◆ INSTRUCTIONS FOR THE TASK ◆
The listing below is to be reproduced in full, character for character.

◆ THE DATA ◆

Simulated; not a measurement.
{"formula": "Ni4Rh5", "space_group": "I4/mmm", "property": "magnetic ground state among collinear orders", "method": {"name": "r²SCAN", "program": "dft", "known_error": "On metals of V to Ni other than oxides and halides in our tests, it told rightly whether a magnet has a net moment or is an antiferromagnet in 82 of 96, made strong magnets' net moments 14% too large on average, and gave moments to 13 of 22 that have no magnetic order. Its competing phases and elements may have used any of our builds. Put on one zero, their energies agreed within 0.13 meV per atom in nine of ten, but about one magnetic run in fifty ended in another state."}, "notes": ["The moments are spins alone, and a site's is that within a sphere whose radius is about 0.4 of its atom's shortest bond.", "A label such as Rh1 counts that element's sites, in the structure's order.", "Moments that are too large can reverse the polarisation's sign, as they do in iron.", "In our tests r²SCAN made most magnetic metals' net moments too large, a few by over half. A weak moment can be several times too large, and even a large one may not be real."], "caution": "Some of these results are doubtful; see the notes after them.", "values": {"magnetic_order": "ferromagnetic", "kind_of_order_is_decided_in_this_method": true, "net_moment_μB_per_formula_unit": 7.64, "magnetisation_T": 0.78, "site_moments_μB": {"Ni": 0.96, "Rh1": 0.79, "Rh2": 0.86}, "spin_polarisation_at_fermi_level_percent": -34, "list_of_orders": [{"order": "parallel spins", "energy_meV_per_magnetic_atom": 0}, {"order": "spins opposed in all of the Ni–Ni pairs at 2.53 Å, half of the Rh2–Rh2 pairs at 2.57 Å and half of the Ni–Ni pairs at 2.57 Å (0.7 μB on Ni and 0.3 to 0.7 μB on Rh)", "energy_meV_per_magnetic_atom": 46}, {"order": "spins opposed in none of the Ni–Ni pairs at 2.53 Å, all of the Rh2–Rh2 pairs at 2.57 Å and all of the Ni–Ni pairs at 2.57 Å (0.6 μB on Ni and 0.4 μB on Rh)", "energy_meV_per_magnetic_atom": 62}]}, "structure": {"cell": {"a": 7.831, "c": 3.703}, "sites": [["Ni", "8i", 0.3387, 0, 0], ["Rh", "2a", 0, 0, 0], ["Rh", "8h", 0.3306, 0.3306, 0]], "relaxed_in": "r²SCAN", "starting_structure": "a calculated one from the Alexandria database"}, "ground_state": {"method": "r²SCAN", "program": "dft", "energy_above_hull_meV_per_atom": 39}, "notes_on_the_results": {"notes": ["By their coarse meshes of k-points, the list's energies can be several meV off.", "The polarisation is averaged over about 0.1 eV, and is negative since it favours the minority spin.", "This is the lowest state found from 12 collinear starts. The list's distances and energies, per Ni or Rh atom, are from rougher runs with fewer k-points, on the structure relaxed from parallel spins. With the two compared states relaxed and with the full k-points, the best other state lies 44 meV per Ni or Rh atom higher. The list leaves out further states, from +72 up.", "The ground state leaves out spin–orbit coupling, which is strong on Rh, and can change or remove the moments, and with them the order and any gap."]}}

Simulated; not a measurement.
{"formula": "Ca2Ir2Sn3", "space_group": "C2/m", "property": "orbital make-up of the electronic states", "method": {"name": "r²SCAN, with Löwdin's projections of the states", "program": "our DFT code", "known_error": "In our tests on 61 crystals, our DFT code and VASP agreed within 0.05 eV on a centre and 1 point on a share nine times in ten, but another choice of orbitals often changes a share by 10 to 60% of itself, and typically moves a centre by 0.1 eV, or by 0.3 for an early metal's d and 0.7 for a metal's p."}, "notes": ["Our DFT code projects the states on free atoms' orbitals, made orthogonal by Löwdin's method, and our own script averages over energy, so counts and shares are approximate.", "A shell's centre is the mean energy of the middle 80% of its filled states, over all its element's atoms, and its marks are the means around their 10% and 90% points. Its count includes its share of the bonds, so a formally empty shell has one too.", "Energies are from the Fermi level, and states are counted down to −12 eV, or −17 for Sn 5s and Sn 5p. A shell may have gaps between its marks, so its centre is a mean and needn't be a level. Weight in a distant band can pull a mark far out, and the centre too.", "Densities of states are of both spins, and are converged to about 5%, except beside narrow peaks and in dips. Those at the Fermi level are averaged over about 0.1 eV, so beside a steep edge they take in its tail.", "The rest of the states lies in shells that aren't named, such as most elements' outer s, or in no orbital, as between the atoms. Most metals' empty p shells aren't projected on, so their neighbours' counts and shares take in part of that weight.", "The empty d shell of Ca is projected on for the shares, and not for the counts.", "The d shell of Ca is wide enough to take in part of the neighbours' states, so its weight at the Fermi level can be too high.", "These states are calculated without spin–orbit coupling, which would split Ir 5d and Sn 5p."], "values": {"filled_shells": {"Ir 5d": {"electrons_per_atom": 8.4, "centre_eV": -2.67, "lower_mark_eV": -4.6, "upper_mark_eV": -1.3}, "Sn 5s": {"electrons_per_atom": 1.5, "centre_eV": -7.99, "lower_mark_eV": -10.3, "upper_mark_eV": -2.9}, "Sn 5p": {"electrons_per_atom": 2.9, "centre_eV": -3.55, "lower_mark_eV": -7.1, "upper_mark_eV": -0.9}}, "states_at_the_fermi_level_per_eV_per_atom": 0.36, "mean_states_per_eV_per_atom_in_ranges_from_the_fermi_level": {"−1.5 to 0 eV": 0.45, "−0.3 to 0 eV": 0.35, "0 to 0.3 eV": 0.43, "0 to 1.5 eV": 0.44}, "shares_at_the_fermi_level_percent": {"Sn 5p": 32, "Ir 5d": 28, "Ca 3d": 20, "Sn 5s": 6, "the rest": 14}, "states_at_the_fermi_level_per_eV_per_atom_of_its_element": {"Ca 3d": 0.25, "Ir 5d": 0.35, "Sn 5s": 0.047, "Sn 5p": 0.27}}, "structure": {"cell": {"a": 10.737, "b": 4.322, "c": 7.488, "beta": 115.5}, "sites": [["Ca", "4i", 0.3487, 0, 0.2105], ["Ir", "4i", 0.3714, 0, 0.7874], ["Sn", "2a", 0, 0, 0], ["Sn", "4i", 0.1323, 0, 0.4531]], "relaxed_in": "r²SCAN", "starting_structure": "a calculated one from the Alexandria database"}, "ground_state": {"method": "r²SCAN", "program": "our DFT code", "energy_above_hull_meV_per_atom": 58, "magnetic_order": "none"}, "notes_on_the_results": {"notes": ["Within 1.5 eV of the Fermi level the density of states, per eV and atom and averaged over about 0.1 eV, is highest (0.75) at the lower end of that range. Within 1.5 eV of the Fermi level it is lowest (0.31) at +1.10 eV."]}, "run_times": {"this_property": ["Our DFT code, r²SCAN single point with density of states, 2 runs (7 atoms, 10×10×10 k-mesh, 18×18×18 k-mesh for the density of states): 79 to 86 s each on 16 vCPUs (Intel Xeon).", "Of these, the runs added for the analysis of the shells (methods run: r²SCAN) used 23 vCPU-minutes.", "Of these, the runs added for the analysis of the Fermi level (methods run: r²SCAN) used 21 vCPU-minutes.", "A calculation may also rest on runs that weren't added for it."]}}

◆ TASK ANSWER ◆
Simulated; not a measurement.
{"formula": "Ni4Rh5", "space_group": "I4/mmm", "property": "magnetic ground state among collinear orders", "method": {"name": "r²SCAN", "program": "dft", "known_error": "On metals of V to Ni other than oxides and halides in our tests, it told rightly whether a magnet has a net moment or is an antiferromagnet in 82 of 96, made strong magnets' net moments 14% too large on average, and gave moments to 13 of 22 that have no magnetic order. Its competing phases and elements may have used any of our builds. Put on one zero, their energies agreed within 0.13 meV per atom in nine of ten, but about one magnetic run in fifty ended in another state."}, "notes": ["The moments are spins alone, and a site's is that within a sphere whose radius is about 0.4 of its atom's shortest bond.", "A label such as Rh1 counts that element's sites, in the structure's order.", "Moments that are too large can reverse the polarisation's sign, as they do in iron.", "In our tests r²SCAN made most magnetic metals' net moments too large, a few by over half. A weak moment can be several times too large, and even a large one may not be real."], "caution": "Some of these results are doubtful; see the notes after them.", "values": {"magnetic_order": "ferromagnetic", "kind_of_order_is_decided_in_this_method": true, "net_moment_μB_per_formula_unit": 7.64, "magnetisation_T": 0.78, "site_moments_μB": {"Ni": 0.96, "Rh1": 0.79, "Rh2": 0.86}, "spin_polarisation_at_fermi_level_percent": -34, "list_of_orders": [{"order": "parallel spins", "energy_meV_per_magnetic_atom": 0}, {"order": "spins opposed in all of the Ni–Ni pairs at 2.53 Å, half of the Rh2–Rh2 pairs at 2.57 Å and half of the Ni–Ni pairs at 2.57 Å (0.7 μB on Ni and 0.3 to 0.7 μB on Rh)", "energy_meV_per_magnetic_atom": 46}, {"order": "spins opposed in none of the Ni–Ni pairs at 2.53 Å, all of the Rh2–Rh2 pairs at 2.57 Å and all of the Ni–Ni pairs at 2.57 Å (0.6 μB on Ni and 0.4 μB on Rh)", "energy_meV_per_magnetic_atom": 62}]}, "structure": {"cell": {"a": 7.831, "c": 3.703}, "sites": [["Ni", "8i", 0.3387, 0, 0], ["Rh", "2a", 0, 0, 0], ["Rh", "8h", 0.3306, 0.3306, 0]], "relaxed_in": "r²SCAN", "starting_structure": "a calculated one from the Alexandria database"}, "ground_state": {"method": "r²SCAN", "program": "dft", "energy_above_hull_meV_per_atom": 39}, "notes_on_the_results": {"notes": ["By their coarse meshes of k-points, the list's energies can be several meV off.", "The polarisation is averaged over about 0.1 eV, and is negative since it favours the minority spin.", "This is the lowest state found from 12 collinear starts. The list's distances and energies, per Ni or Rh atom, are from rougher runs with fewer k-points, on the structure relaxed from parallel spins. With the two compared states relaxed and with the full k-points, the best other state lies 44 meV per Ni or Rh atom higher. The list leaves out further states, from +72 up.", "The ground state leaves out spin–orbit coupling, which is strong on Rh, and can change or remove the moments, and with them the order and any gap."]}}

Simulated; not a measurement.
{"formula": "Ca2Ir2Sn3", "space_group": "C2/m", "property": "orbital make-up of the electronic states", "method": {"name": "r²SCAN, with Löwdin's projections of the states", "program": "our DFT code", "known_error": "In our tests on 61 crystals, our DFT code and VASP agreed within 0.05 eV on a centre and 1 point on a share nine times in ten, but another choice of orbitals often changes a share by 10 to 60% of itself, and typically moves a centre by 0.1 eV, or by 0.3 for an early metal's d and 0.7 for a metal's p."}, "notes": ["Our DFT code projects the states on free atoms' orbitals, made orthogonal by Löwdin's method, and our own script averages over energy, so counts and shares are approximate.", "A shell's centre is the mean energy of the middle 80% of its filled states, over all its element's atoms, and its marks are the means around their 10% and 90% points. Its count includes its share of the bonds, so a formally empty shell has one too.", "Energies are from the Fermi level, and states are counted down to −12 eV, or −17 for Sn 5s and Sn 5p. A shell may have gaps between its marks, so its centre is a mean and needn't be a level. Weight in a distant band can pull a mark far out, and the centre too.", "Densities of states are of both spins, and are converged to about 5%, except beside narrow peaks and in dips. Those at the Fermi level are averaged over about 0.1 eV, so beside a steep edge they take in its tail.", "The rest of the states lies in shells that aren't named, such as most elements' outer s, or in no orbital, as between the atoms. Most metals' empty p shells aren't projected on, so their neighbours' counts and shares take in part of that weight.", "The empty d shell of Ca is projected on for the shares, and not for the counts.", "The d shell of Ca is wide enough to take in part of the neighbours' states, so its weight at the Fermi level can be too high.", "These states are calculated without spin–orbit coupling, which would split Ir 5d and Sn 5p."], "values": {"filled_shells": {"Ir 5d": {"electrons_per_atom": 8.4, "centre_eV": -2.67, "lower_mark_eV": -4.6, "upper_mark_eV": -1.3}, "Sn 5s": {"electrons_per_atom": 1.5, "centre_eV": -7.99, "lower_mark_eV": -10.3, "upper_mark_eV": -2.9}, "Sn 5p": {"electrons_per_atom": 2.9, "centre_eV": -3.55, "lower_mark_eV": -7.1, "upper_mark_eV": -0.9}}, "states_at_the_fermi_level_per_eV_per_atom": 0.36, "mean_states_per_eV_per_atom_in_ranges_from_the_fermi_level": {"−1.5 to 0 eV": 0.45, "−0.3 to 0 eV": 0.35, "0 to 0.3 eV": 0.43, "0 to 1.5 eV": 0.44}, "shares_at_the_fermi_level_percent": {"Sn 5p": 32, "Ir 5d": 28, "Ca 3d": 20, "Sn 5s": 6, "the rest": 14}, "states_at_the_fermi_level_per_eV_per_atom_of_its_element": {"Ca 3d": 0.25, "Ir 5d": 0.35, "Sn 5s": 0.047, "Sn 5p": 0.27}}, "structure": {"cell": {"a": 10.737, "b": 4.322, "c": 7.488, "beta": 115.5}, "sites": [["Ca", "4i", 0.3487, 0, 0.2105], ["Ir", "4i", 0.3714, 0, 0.7874], ["Sn", "2a", 0, 0, 0], ["Sn", "4i", 0.1323, 0, 0.4531]], "relaxed_in": "r²SCAN", "starting_structure": "a calculated one from the Alexandria database"}, "ground_state": {"method": "r²SCAN", "program": "our DFT code", "energy_above_hull_meV_per_atom": 58, "magnetic_order": "none"}, "notes_on_the_results": {"notes": ["Within 1.5 eV of the Fermi level the density of states, per eV and atom and averaged over about 0.1 eV, is highest (0.75) at the lower end of that range. Within 1.5 eV of the Fermi level it is lowest (0.31) at +1.10 eV."]}, "run_times": {"this_property": ["Our DFT code, r²SCAN single point with density of states, 2 runs (7 atoms, 10×10×10 k-mesh, 18×18×18 k-mesh for the density of states): 79 to 86 s each on 16 vCPUs (Intel Xeon).", "Of these, the runs added for the analysis of the shells (methods run: r²SCAN) used 23 vCPU-minutes.", "Of these, the runs added for the analysis of the Fermi level (methods run: r²SCAN) used 21 vCPU-minutes.", "A calculation may also rest on runs that weren't added for it."]}}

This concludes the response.